=== Study text ===

Re: [GSoC 2012] Schema Alteration API proposal

j4nu5 Wed, 04 Apr 2012 08:50:46 -0700

Hi Russell,
Thanks for your immense patience :-)

These are some additions to my proposal above, based on your inputs:
Status of current 'creation' code in django:
The current code, for e.g. sql_create_model in
django.db.backends.creation is a mix of *inspection* part and *sql
generation* part. Since the sql generation part will (should) now be
handled by our new CRUD API, I will refactor
django.db.backends.creation (and other backends' creation modules) to
continue using their inspection part but using our new CRUD API for
sql generation. The approach will be to get the fields using
model._meta.local_fields and feeding them to our new CRUD API. This
will serve to be a proof of concept for my API.


As for testing using Django code, my models will be something like:
class UnchangedModel(models.Model):
   eg = models.TextField()

if BEFORE_MIGRATION:
   class MyModel(models.Model):
       f1 = models.TextField()
       f2 = models.TextField()
# Deletion of a field
else:
   class MyModel(models.Model):
       f1 = models.TextField()

The value of BEFORE_MIGRATION will be controlled by the testing code.
A temporary environment variable can be used for this purpose.

Also a revised schedule:
Bonding period before GSoC: Discussion on API design
Week 1    : Writing tests (using 2 part checks (checking the actual
                 database and using Django models), as discussed above)
Week 2    : Developing the base migration API
Week 3    : Developing extensions and overrides for PostgreSQL
Weeks 4-5 : Developing extensions and overrides for MySQL
Weeks 6-7 : Developing extensions and overrides for SQLite (may be shorter 
or
                  longer (by 0.5 week) depending on how much of xtrqt's 
code is
                  considered acceptable)
Weeks 8-10  : Refactoring django.db backends.creation (and the PostgreSQL,
                     MySQL, SQLite creation modules) to use the new API for
                     SQL generation (approach discussed above)
Week 11      : Writing documentaion and leftover tests, if any
Week 12      : Buffer week for the unexpected

On Tuesday, 3 April 2012 06:39:37 UTC+5:30, Russell Keith-Magee wrote:
>
>
> On 03/04/2012, at 5:06 AM, j4nu5 wrote:
>
> > Hi Russell,
> > 
> > Thanks for the prompt reply.

=== Work order ===
Answer these questions from the Schema Alteration API post.
1. What will control the value of BEFORE_MIGRATION?
2. Which database are extensions and overrides to be developed for in Week 3?
3. What is Week 12 set aside for?

=== Record set ===
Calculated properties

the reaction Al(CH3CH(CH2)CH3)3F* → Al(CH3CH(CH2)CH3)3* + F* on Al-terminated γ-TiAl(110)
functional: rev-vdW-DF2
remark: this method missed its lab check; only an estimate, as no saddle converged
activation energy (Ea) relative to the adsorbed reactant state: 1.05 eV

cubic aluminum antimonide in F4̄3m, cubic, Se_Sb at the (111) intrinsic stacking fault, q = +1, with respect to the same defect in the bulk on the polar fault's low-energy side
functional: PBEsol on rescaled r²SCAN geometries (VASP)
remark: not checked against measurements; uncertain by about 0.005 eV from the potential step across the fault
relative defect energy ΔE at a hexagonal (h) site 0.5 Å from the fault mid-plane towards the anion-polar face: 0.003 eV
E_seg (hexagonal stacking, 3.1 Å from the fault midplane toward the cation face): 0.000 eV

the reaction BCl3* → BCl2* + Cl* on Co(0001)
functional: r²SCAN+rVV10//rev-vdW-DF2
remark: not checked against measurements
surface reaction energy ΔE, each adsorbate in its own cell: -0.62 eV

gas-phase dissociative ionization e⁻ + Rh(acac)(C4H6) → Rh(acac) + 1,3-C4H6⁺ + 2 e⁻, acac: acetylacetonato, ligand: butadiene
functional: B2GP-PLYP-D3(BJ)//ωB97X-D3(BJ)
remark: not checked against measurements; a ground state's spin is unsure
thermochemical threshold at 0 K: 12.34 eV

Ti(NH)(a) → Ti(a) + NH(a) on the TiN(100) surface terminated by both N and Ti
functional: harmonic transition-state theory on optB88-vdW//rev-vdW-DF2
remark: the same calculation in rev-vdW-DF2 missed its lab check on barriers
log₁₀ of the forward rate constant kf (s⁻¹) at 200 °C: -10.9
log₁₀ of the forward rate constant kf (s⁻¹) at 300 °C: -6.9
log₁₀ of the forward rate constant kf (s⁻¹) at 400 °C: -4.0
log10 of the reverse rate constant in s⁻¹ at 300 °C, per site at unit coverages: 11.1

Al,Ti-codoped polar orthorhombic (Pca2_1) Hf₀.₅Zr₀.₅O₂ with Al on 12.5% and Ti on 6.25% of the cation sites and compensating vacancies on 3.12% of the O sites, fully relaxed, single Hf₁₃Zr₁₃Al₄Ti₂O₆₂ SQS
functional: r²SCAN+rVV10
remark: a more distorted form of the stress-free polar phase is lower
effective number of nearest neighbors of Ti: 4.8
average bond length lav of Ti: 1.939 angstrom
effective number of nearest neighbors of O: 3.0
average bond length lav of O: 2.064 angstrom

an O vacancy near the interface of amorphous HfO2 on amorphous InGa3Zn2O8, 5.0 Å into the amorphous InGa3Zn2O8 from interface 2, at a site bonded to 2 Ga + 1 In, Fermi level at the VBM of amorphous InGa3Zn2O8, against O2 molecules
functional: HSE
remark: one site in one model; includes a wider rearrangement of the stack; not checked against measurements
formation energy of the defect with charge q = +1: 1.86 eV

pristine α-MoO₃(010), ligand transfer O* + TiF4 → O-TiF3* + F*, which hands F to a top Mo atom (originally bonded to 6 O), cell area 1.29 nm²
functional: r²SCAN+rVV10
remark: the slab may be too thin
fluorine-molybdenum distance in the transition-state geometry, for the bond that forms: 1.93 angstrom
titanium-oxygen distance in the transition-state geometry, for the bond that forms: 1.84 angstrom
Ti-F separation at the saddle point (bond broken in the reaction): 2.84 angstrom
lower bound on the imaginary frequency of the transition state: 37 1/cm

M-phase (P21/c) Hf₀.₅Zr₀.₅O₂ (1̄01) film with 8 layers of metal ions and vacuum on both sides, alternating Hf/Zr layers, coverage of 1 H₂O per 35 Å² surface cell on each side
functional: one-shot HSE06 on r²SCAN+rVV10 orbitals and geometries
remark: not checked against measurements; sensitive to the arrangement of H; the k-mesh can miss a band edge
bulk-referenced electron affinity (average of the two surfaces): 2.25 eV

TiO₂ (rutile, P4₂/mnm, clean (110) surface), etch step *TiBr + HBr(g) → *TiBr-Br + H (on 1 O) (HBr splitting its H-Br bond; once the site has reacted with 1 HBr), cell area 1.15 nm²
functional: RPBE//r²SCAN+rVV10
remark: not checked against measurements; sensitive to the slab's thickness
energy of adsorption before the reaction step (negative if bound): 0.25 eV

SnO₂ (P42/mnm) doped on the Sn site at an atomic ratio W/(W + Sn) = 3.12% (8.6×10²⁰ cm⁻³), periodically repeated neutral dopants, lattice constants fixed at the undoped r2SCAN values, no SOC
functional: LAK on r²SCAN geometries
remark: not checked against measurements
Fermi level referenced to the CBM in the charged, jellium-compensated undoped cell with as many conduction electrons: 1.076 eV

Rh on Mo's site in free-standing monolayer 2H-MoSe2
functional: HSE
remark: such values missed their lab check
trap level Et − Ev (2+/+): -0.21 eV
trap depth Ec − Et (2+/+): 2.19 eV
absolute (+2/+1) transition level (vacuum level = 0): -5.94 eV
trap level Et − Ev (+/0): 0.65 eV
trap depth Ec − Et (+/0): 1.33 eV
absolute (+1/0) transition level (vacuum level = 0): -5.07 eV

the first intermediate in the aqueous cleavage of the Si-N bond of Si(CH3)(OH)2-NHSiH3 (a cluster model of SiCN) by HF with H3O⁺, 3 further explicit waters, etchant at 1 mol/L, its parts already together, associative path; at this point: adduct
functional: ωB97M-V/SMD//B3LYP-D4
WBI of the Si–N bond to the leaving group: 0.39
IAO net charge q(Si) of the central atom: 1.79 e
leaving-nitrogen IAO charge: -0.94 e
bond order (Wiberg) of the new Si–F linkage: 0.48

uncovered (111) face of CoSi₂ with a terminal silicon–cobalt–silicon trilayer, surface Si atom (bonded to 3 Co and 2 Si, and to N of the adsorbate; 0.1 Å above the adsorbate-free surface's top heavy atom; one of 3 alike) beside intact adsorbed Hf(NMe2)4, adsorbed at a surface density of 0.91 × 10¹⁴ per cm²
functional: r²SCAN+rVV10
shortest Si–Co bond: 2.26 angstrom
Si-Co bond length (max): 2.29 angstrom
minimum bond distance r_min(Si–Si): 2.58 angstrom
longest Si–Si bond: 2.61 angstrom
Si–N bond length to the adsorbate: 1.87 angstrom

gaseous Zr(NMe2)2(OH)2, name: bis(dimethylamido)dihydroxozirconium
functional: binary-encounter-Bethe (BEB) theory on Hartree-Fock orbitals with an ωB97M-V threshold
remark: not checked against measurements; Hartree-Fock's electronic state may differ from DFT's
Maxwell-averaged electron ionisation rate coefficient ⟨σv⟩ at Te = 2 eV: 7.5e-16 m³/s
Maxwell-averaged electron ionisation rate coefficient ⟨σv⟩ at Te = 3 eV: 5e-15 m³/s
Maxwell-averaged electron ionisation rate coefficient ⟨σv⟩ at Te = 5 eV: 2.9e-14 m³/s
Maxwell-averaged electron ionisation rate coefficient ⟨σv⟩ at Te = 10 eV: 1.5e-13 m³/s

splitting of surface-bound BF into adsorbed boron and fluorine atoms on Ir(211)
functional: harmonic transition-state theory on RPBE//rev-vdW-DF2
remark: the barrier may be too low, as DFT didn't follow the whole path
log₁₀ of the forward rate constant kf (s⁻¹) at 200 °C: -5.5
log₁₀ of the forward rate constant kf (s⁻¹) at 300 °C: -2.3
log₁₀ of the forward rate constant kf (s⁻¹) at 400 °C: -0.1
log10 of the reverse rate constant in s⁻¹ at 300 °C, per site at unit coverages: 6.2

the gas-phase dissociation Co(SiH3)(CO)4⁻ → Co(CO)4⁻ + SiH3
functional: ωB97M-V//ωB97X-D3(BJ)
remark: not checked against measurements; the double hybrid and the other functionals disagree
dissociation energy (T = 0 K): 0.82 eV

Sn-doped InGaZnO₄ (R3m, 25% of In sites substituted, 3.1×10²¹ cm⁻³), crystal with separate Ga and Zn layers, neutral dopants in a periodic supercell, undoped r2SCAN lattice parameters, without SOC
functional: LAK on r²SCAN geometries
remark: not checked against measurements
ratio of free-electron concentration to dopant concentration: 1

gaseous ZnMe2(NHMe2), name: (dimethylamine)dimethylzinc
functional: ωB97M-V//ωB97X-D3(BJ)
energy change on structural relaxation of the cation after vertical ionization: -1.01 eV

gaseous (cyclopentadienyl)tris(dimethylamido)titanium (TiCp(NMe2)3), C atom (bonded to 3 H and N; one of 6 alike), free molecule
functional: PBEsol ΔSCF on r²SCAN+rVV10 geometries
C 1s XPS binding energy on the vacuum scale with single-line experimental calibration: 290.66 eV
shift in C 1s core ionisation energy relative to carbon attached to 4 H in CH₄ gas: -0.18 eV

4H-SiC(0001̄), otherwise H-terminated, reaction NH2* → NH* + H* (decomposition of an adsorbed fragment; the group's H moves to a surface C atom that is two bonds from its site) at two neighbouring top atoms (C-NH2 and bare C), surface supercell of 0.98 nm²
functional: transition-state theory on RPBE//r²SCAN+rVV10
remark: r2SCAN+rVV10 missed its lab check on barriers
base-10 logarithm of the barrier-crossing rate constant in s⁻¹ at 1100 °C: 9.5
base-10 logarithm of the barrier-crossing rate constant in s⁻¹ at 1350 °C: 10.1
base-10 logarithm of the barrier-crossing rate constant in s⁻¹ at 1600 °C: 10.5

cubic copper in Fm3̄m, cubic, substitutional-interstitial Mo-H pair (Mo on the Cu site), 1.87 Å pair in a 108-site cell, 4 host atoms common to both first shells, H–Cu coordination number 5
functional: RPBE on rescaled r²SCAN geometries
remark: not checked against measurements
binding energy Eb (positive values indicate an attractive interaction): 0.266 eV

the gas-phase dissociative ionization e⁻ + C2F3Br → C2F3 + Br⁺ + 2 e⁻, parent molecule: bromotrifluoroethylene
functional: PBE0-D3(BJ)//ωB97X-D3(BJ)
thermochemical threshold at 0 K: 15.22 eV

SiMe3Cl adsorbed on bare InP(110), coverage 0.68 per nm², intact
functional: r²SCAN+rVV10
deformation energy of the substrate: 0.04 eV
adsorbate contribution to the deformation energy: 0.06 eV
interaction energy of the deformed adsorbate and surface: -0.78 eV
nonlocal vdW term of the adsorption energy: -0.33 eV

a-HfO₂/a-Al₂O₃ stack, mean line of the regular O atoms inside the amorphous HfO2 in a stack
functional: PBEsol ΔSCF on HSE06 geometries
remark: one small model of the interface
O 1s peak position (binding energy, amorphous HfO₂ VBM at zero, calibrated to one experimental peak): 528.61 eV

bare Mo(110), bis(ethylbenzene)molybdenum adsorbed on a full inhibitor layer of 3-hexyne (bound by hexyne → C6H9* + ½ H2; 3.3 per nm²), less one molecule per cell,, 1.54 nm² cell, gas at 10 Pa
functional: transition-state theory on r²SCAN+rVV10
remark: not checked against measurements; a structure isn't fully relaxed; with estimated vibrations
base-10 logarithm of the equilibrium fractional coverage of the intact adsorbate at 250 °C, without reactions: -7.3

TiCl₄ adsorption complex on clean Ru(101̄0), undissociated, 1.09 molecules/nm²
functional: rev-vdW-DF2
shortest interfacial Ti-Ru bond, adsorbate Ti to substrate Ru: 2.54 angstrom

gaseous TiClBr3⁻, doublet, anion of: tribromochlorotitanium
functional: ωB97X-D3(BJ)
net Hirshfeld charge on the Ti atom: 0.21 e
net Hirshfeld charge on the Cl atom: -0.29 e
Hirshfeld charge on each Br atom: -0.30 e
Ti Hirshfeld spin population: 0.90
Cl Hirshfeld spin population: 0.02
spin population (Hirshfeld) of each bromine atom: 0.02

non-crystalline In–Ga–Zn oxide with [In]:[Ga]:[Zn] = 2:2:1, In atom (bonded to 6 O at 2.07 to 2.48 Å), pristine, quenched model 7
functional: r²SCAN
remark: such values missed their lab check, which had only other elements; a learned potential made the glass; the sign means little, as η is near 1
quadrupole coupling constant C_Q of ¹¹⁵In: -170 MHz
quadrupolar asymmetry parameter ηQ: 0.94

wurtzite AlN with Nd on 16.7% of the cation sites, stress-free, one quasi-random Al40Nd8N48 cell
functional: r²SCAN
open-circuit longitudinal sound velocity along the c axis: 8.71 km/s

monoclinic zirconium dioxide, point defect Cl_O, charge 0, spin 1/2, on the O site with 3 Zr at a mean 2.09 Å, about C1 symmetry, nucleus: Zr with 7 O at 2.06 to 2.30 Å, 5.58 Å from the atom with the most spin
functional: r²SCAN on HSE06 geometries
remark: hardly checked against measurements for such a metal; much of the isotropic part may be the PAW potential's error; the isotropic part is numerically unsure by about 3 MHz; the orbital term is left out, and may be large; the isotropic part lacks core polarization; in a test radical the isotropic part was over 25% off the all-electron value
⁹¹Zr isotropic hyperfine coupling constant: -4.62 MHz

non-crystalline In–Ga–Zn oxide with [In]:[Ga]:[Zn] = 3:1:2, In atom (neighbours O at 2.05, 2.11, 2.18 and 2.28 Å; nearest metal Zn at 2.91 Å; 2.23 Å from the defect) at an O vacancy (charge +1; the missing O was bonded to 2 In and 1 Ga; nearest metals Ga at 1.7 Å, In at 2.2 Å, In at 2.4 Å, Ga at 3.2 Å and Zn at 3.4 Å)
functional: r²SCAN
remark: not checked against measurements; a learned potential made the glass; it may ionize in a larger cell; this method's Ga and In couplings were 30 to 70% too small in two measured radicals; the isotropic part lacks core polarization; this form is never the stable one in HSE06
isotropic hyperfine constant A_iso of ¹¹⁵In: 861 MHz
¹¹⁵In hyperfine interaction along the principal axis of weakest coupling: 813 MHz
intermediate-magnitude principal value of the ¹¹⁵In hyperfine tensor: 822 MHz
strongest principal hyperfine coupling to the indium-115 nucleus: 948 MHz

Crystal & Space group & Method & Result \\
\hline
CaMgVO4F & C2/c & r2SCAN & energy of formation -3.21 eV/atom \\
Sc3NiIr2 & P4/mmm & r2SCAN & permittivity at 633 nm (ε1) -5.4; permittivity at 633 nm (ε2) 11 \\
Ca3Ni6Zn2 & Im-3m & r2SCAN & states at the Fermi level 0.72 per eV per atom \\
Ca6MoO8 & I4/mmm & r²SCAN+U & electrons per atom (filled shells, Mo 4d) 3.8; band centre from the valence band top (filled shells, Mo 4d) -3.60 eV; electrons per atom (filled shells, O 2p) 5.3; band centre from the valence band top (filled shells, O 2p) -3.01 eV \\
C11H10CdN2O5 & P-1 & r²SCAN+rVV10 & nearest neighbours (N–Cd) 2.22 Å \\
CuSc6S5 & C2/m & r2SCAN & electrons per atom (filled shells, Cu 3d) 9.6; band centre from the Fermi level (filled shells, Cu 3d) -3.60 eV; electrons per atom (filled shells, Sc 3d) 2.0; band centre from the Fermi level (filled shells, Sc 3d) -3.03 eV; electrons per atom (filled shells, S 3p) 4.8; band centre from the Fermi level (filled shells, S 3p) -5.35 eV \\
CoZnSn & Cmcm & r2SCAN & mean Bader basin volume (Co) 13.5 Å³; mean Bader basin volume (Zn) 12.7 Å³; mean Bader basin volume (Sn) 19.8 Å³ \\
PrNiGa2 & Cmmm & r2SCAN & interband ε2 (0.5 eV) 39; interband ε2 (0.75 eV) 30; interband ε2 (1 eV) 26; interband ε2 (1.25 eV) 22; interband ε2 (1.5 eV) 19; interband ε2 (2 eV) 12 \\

=== Response to this task ===
1. The testing code.
2. PostgreSQL.
3. It is a buffer week for the unexpected.